An appeal from the District Court, Oklahoma County; Dick S. Jones, Judge.

Billy M. Walker, appellant, was convicted of the offense of Robbery With Firearms; was sentenced to one hundred (100) years' imprisonment, and appeals. AFFIRMED.

Robert A. Ravitz, Asst. Public Defender, Oklahoma County, for appellant.

Jan Eric Cartwright, Atty. Gen., David W. Lee, Asst. Atty. Gen., for appellee.

OPINION

BUSSEY, Judge:

¶1 The appellant, Billy M. Walker, hereinafter referred to as defendant, was charged with the crime of Robbery With Firearms, in violation of 21 O.S.Supp. 1973 § 801 [21-801], in the District Court, Oklahoma County, Case No. CRF-74-3816. The jury found the defendant guilty on February 12, 1975, and he was thereafter sentenced to serve a term of one hundred (100) years in the custody of the State Department of Corrections. The defendant filed an application for post conviction relief on October 12, 1977. In response thereto, the District Attorney of Oklahoma County confessed the application [608 P.2d 1157] because the defendant had not had an opportunity to perfect a direct appeal to this Court. On May 24, 1978, this Court granted a writ of mandamus and ordered the District Court of Oklahoma County to appoint the public defender's office to represent the defendant in his appeal. This appointment was duly made by the District Court, and from the said judgment and sentence, the defendant has perfected what we deem a timely appeal.

++++

» **Problem details**
Please list every full calendar date (month, day and year) given in the court opinion on Billy M. Walker's appeal, in order of appearance.

++++

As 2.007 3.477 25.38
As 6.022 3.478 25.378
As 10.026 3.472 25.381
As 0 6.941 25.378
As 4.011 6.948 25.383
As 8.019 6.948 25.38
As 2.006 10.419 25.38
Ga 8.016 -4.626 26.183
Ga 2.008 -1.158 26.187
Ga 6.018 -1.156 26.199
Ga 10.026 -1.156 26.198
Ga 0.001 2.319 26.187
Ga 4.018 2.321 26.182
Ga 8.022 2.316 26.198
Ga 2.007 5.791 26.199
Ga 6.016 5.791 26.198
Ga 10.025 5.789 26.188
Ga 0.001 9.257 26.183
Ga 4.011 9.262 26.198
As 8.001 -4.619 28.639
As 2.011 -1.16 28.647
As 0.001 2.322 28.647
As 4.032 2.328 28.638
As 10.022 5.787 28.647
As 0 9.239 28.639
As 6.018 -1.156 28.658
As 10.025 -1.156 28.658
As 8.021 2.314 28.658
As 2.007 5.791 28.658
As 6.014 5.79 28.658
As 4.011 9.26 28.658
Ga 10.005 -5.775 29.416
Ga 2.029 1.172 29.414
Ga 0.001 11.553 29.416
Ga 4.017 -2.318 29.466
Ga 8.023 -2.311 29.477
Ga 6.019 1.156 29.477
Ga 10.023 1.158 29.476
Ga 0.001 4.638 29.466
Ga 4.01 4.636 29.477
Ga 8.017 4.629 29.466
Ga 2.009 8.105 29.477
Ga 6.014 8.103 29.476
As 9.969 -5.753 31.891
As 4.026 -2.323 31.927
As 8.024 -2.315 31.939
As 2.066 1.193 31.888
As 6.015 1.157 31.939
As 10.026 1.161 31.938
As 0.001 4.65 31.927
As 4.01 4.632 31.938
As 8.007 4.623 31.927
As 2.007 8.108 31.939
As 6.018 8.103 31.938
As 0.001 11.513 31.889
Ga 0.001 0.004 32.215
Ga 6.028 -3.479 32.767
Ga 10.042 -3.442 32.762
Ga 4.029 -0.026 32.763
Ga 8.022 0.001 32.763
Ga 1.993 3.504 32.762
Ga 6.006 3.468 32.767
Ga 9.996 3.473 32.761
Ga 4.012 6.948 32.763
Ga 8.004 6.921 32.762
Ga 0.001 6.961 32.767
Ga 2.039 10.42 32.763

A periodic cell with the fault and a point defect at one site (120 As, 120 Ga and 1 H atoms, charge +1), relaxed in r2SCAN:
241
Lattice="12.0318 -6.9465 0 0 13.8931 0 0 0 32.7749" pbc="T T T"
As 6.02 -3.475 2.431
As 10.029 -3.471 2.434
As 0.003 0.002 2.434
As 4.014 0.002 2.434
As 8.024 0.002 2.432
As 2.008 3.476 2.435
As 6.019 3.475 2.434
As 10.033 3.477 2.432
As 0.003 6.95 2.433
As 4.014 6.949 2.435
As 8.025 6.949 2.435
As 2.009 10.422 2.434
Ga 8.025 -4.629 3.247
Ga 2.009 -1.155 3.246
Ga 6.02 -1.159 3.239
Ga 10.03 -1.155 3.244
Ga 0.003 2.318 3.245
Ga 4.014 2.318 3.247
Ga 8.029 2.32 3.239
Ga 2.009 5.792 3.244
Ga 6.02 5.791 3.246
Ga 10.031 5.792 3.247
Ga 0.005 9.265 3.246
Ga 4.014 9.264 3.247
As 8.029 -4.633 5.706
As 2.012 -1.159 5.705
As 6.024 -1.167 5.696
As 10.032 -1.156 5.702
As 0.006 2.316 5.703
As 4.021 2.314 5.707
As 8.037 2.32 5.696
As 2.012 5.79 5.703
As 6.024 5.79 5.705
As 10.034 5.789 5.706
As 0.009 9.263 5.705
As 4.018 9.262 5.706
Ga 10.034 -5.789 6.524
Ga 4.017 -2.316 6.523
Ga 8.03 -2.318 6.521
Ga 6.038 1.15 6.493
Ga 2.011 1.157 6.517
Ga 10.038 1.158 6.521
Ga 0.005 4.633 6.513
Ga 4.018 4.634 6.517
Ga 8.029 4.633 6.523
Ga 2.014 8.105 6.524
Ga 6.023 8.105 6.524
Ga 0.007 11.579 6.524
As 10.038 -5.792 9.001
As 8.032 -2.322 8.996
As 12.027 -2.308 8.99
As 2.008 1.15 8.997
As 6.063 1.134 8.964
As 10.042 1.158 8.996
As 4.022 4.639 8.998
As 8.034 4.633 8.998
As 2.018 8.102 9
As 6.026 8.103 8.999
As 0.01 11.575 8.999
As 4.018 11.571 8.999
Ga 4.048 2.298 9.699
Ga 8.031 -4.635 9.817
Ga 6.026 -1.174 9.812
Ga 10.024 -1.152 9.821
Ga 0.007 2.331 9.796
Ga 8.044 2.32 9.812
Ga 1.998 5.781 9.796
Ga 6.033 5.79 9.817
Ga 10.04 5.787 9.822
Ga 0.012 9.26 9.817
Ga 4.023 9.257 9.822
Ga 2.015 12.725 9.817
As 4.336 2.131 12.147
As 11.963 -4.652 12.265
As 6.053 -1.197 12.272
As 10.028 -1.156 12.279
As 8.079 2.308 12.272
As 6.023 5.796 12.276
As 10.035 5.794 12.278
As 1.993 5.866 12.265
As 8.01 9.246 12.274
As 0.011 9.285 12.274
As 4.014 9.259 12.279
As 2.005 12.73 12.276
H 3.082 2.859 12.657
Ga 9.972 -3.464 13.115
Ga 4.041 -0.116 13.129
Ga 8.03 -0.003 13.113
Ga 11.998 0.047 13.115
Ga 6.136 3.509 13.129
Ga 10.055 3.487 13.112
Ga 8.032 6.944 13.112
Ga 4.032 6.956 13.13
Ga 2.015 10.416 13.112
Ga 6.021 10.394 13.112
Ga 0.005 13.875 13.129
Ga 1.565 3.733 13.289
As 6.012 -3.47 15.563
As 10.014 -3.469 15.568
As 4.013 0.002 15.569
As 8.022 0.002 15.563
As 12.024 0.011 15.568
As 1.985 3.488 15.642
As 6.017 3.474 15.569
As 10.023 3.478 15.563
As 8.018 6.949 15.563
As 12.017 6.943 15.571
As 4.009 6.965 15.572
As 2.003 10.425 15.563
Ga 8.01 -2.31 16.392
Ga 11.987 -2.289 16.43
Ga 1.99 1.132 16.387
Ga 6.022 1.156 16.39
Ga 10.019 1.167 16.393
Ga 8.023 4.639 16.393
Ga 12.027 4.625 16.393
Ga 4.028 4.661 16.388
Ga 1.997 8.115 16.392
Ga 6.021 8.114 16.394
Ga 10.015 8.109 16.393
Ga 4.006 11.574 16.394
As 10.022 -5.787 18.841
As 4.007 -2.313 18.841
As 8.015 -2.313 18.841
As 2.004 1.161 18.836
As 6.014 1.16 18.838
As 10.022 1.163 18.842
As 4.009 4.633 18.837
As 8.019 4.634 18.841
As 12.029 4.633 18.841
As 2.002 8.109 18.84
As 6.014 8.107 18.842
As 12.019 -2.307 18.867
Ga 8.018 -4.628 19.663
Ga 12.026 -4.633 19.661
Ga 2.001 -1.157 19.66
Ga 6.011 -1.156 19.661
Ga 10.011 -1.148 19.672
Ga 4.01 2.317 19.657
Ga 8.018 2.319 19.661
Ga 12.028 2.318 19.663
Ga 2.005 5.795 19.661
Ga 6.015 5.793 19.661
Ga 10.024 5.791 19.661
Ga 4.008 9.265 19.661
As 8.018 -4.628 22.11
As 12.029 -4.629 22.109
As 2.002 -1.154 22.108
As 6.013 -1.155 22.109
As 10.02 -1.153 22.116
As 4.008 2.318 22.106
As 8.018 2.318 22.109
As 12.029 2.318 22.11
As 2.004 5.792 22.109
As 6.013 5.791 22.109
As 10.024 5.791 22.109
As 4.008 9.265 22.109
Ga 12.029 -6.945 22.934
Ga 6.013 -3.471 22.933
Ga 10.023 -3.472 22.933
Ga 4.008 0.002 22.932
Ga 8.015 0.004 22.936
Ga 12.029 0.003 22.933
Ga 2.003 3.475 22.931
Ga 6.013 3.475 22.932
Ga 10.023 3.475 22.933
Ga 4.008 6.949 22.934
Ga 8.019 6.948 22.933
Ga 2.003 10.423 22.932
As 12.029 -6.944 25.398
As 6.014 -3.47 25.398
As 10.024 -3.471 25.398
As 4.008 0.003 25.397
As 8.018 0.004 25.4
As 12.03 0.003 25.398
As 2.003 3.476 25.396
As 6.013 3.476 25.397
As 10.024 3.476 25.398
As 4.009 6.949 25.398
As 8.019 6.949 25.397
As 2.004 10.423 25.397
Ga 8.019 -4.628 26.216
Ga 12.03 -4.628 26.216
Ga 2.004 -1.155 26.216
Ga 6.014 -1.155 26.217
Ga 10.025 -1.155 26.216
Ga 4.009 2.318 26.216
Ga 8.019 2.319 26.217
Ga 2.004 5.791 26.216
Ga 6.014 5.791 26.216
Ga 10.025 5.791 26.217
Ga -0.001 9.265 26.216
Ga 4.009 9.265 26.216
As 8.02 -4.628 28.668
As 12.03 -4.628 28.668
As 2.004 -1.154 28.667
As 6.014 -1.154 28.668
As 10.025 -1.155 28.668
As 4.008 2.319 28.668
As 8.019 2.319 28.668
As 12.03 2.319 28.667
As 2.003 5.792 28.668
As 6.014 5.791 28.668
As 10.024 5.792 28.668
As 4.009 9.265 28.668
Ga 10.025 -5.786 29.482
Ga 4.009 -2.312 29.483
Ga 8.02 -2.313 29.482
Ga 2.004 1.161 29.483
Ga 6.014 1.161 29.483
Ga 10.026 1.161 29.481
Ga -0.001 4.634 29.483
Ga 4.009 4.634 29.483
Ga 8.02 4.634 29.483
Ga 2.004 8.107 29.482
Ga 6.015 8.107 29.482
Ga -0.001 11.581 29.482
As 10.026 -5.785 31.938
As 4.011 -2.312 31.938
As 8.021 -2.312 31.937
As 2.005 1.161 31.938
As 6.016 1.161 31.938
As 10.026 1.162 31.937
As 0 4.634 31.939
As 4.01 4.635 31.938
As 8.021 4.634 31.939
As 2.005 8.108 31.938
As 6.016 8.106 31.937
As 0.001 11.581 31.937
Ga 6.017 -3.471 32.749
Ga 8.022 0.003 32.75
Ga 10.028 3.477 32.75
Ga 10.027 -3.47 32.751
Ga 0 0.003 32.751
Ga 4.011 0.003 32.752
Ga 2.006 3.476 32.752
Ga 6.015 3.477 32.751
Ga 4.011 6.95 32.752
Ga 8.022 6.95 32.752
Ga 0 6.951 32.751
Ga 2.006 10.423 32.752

++++

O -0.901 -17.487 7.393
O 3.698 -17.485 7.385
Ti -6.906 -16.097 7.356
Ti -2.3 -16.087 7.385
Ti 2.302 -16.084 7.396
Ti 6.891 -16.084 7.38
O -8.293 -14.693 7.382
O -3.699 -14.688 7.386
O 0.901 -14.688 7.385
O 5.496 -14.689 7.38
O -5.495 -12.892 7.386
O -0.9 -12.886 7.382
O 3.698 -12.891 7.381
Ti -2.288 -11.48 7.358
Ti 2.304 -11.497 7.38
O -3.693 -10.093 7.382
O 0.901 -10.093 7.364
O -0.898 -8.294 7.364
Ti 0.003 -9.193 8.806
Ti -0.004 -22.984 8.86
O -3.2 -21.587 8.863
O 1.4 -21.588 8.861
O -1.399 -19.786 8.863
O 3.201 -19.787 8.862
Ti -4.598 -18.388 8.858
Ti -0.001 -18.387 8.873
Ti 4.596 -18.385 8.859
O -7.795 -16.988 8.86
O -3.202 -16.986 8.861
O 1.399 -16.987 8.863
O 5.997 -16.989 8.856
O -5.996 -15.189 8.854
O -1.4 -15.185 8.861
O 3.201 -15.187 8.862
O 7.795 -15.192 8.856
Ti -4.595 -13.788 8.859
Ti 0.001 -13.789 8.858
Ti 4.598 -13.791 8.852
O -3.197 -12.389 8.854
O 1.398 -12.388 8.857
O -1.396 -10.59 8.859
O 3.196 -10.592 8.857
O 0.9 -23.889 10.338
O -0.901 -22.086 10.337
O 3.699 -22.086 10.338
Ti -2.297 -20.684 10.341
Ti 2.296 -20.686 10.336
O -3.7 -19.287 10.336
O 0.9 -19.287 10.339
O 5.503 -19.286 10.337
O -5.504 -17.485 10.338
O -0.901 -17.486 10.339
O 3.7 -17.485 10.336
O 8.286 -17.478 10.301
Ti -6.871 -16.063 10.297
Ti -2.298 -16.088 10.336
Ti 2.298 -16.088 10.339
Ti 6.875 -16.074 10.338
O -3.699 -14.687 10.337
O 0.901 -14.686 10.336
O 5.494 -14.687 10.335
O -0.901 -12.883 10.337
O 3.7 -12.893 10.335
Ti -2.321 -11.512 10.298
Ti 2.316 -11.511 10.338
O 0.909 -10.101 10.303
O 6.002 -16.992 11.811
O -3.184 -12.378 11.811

++++

» **Reply**
- February 12, 1975
- October 12, 1977
- May 24, 1978